When my mother saw this picture, she laughed and said, “That’s my Kiki!” Incidentally, we have this inside joke in my family about cows and my mom, who grew up in the Bronx and summered at the family farm in Puerto Rico. She has a cousin who took advantage of my mother’s urban upbringing and filled her head with all sorts of lies about farm life, one of which was that cows only lie down when they’re dead. She lived for forty years believing him, until we moved to Colorado. During one of our family vacations, she spotted a whole herd of cows lying down in a pasture on the side of the road and exclaimed, “Look at all those dead cows! There must be some sort of sickness going around!” My father has never let her live it down.

I burned eight stand-up comedy CDs for the trip - Patton Oswalt, David Cross, and Dave Attell - but Glenn’s CD player couldn’t read CD-RWs. It is sort of an interesting anthropological experiment to listen to radio stations in other states, though (I had to entertain myself somehow). Who would have guessed that Utah has an entire station dedicated to femi-rock? Unsurprisingly, Wyoming doesn’t play anything besides country music and classic rock. Also funny were the various signs that lined the highway. Two really cracked me up. One was for a truck stop, Mom’s Country Kitchen Cookery or something like that (every restaurant in Wyoming is Country Kitchen something), and underneath the logo, it listed the following amenities in this order: “Food, Parking, Beer, Gas, Exotic Knives.” I’m not a trucker so I can’t speak for them, but after driving on I-80 for eight hours, I sure could have used a beer and a katana. The second simply said:

Wyoming
Beef Country
Uintah County
Cattle Women


No one I’ve discussed this with has been able to give me a satisfactory explanation for why someone chose those particular words and put them in that particular order and then made a sign out of it.

Saturday night saw us in Provo, Utah. We saw Inception (my second time, Glenn’s first) and went to bed relatively early, as we had a busy day of shopping for reasonably priced Scandinavian furniture on Sunday!

A note on Utah: I am ashamed to admit this, but I really thought that Utah would be a lot more Mormon than it was. I checked, and the hotels just had regular old Bibles in the drawers. I could not find a single Mormon talk radio station. There were no clean-cut young men in suits walking around distributing pamphlets. I was a little disappointed. I guess Mormons are actually people, too???? What?

On Sunday morning, we visited Timpanogos Cave National Monument. After a rather strenuous hike up, we went through three caves.

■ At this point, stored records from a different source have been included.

1. SnS2 [P6_3/mmc]: LDA E − E_1T 271.4 meV per atom
2. CrSe2 [Pa-3]: LDA (remark: doubtful: it includes the strain energy of another functional's geometry) E − E_1T 37.78 meV per atom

Within DFT (PBEsol), the (10-10) surface of 2H-indium arsenide (11.2 Å thick layer) is found to have an electron affinity (EA) of 4.31 eV. In experiments on InAs (F-43m), the electron affinity is 4.9 eV (300 K).
the Ru-Cu-Al compound RuCuAl2 (Cmme) was studied in MACE-MPA-0 (machine-learned potential), where its softest optical mode frequency at q = 0 (negative if unstable) equals 101.7 cm-1.
Within HSE03, the (110) surface of lithium arsenide (Li3As) (Fm-3m) (15.2 Å thick layer) is found to have a calculated bandgap of 1.59 eV.
The (100) surface of YAg2 (I4/mmm) (9.1 Å film) was studied in PW91, where its D(E) averaged from about 0.2 eV below to about 0.2 eV above E_F equals 0.594 states/eV per atom.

NiPtAg6Cu8 in Pm by DFT (PBEsol) -> mean separation ⟨d⟩ between platinum and its 12 closest neighbors 2.691 angstrom, mean separation ⟨d⟩ between nickel and its 12 closest neighbors 2.673 angstrom
FeCoPtNi in Pm by DFT (PBEsol) -> mean separation ⟨d⟩ between platinum and its 12 closest neighbors 2.600 angstrom
MnFePdNiPt4 in Amm2 by DFT (PBE) -> mean separation ⟨d⟩ between platinum and its 12 closest neighbors 2.734 angstrom
Pt2Au in C2/c by DFT (r2SCAN) -> mean separation ⟨d⟩ between platinum and its 12 closest neighbors 2.826 angstrom
Ti3CoPt2GeSi2 in Amm2 by DFT (PBEsol) -> mean separation ⟨d⟩ between platinum and its 12 closest neighbors 2.750 angstrom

This formation was called the “heart” of the cave.
And then… IKEA! I went wild in textiles, and I also found a nice little Gustavian X-back chair on clearance. Pics of my revamped bedroom soon to come. I was wary of bringing Glenn shopping (very few people can match my endurance for shopping), but he behaved very well and he even enjoyed looking at the kitchen gadgets and the weird Swedish food.

Due to a scheduling mishap (we’d intended to go on Sunday), Monday was Via Ferrata, on four hours of sleep. We were met at six in the morning by two very cool seventeen-year-old boys called Andrew and Talon, and they led Glenn, me, and another couple, up to the climbs. The female half of the other couple was not very comfortable with heights, so her husband accompanied her on one of the easier climbs while Glenn and I advanced to the most difficult one.

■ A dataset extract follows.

formula; case; method; remark; d_Ru-H [Å]; Ru-Ru bond length (min) [Å]; longest Ru–Ru bond length [Å]; surface–adsorbate Ru–Si bond length [Å]
uncovered (0001) face of ruthenium; "surface Ru atom (bonded to H and 9 Ru, and to Si of the adsorbate; 0.1 Å above the adsorbate-free surface's top heavy atom; one of 3 alike) beside reacted SiH3Cl (split into ClSi (on Ru) and 3 × H (on Ru)), coverage 0.99 per nm²"; r2SCAN+rVV10; other products may be lower; 1.79; 2.62; 2.83; 2.34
Simulation summary

* hexagonal NSiTi2 (P63/mmc, hexagonal), compare: mixture: LDA against the same mixture relaxed again E(compound) − E(competing-phase mixture) in DFT-LDA 13 meV per atom
* rhombohedral AlFe8 (R-3, rhombohedral): r2SCAN meta-GGA maximum local magnetic moment 2.76 μB, volume magnetization μ_0M 2.20 T, magnitude of the spin polarisation of the Fermi-level density of states 34 %, E(lowest non-FM order) − E(FM) 253 meV per magnetic atom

On the way up, the guides pointed out this mountain to us. It’s the mountain that inspired the Paramount Pictures logo.

It must be from another direction, because I can't see it at all.
Here’s how the Via Ferrata works: alongside the metal rungs, there were bits of steel cable bolted into the mountainside, and you clip yourself into each length as you progress; that acts as your safety should you fall (which I didn’t). My mother asked me after I got home if I get scared being up so high, and I guess I do. I’m not a really great judge of distance, so I can never tell how high off the ground I am - maybe that’s why I can climb up walls and look over cliffs and not be terribly bothered. Also, the rocks at the base were so large, we never seemed higher than twenty feet off the ground, although I’m sure we were.

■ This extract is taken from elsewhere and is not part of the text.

| compound | symmetry | functional | result |
|---|---|---|---|
| ErGaRh | Pnma | r²SCAN | ρ 10.27 g/cc; decomposition energy ΔE_d (compound minus competing phases) -52 meV per atom; DOS(E_F) 0.52 per eV per atom |
| MgO3V | Cmcm | r2SCAN+U | ΔH_f -2.75 eV/atom |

What goes up must come down, and that’s where I shake apart. There is a trail down from the tops of the climbs, but it’s long and out of the way, so, in a foolish moment of supreme overconfidence, I agreed to down-climb the easiest climb. Halfway down, I was officially panicking, and, as is my wont when I panic, I started crying; it’s an embarrassing habit I was never able to outgrow. But it was scary dangling helplessly by your arms and hoping your feet would come into contact with something solid! When I finally got on the ground, one of the guides helped me concoct a more exciting story than the actual series of events. I was down before the guide got there, and then I had to climb back up to rescue Glenn and a group of orphans who’d gotten lost during a hike… so, uh yeah, I rescued orphans on my trip to Utah.

It was a wonderful busy weekend, but I don’t think I’m going to be planning any more 8+ hour road trips for a long time.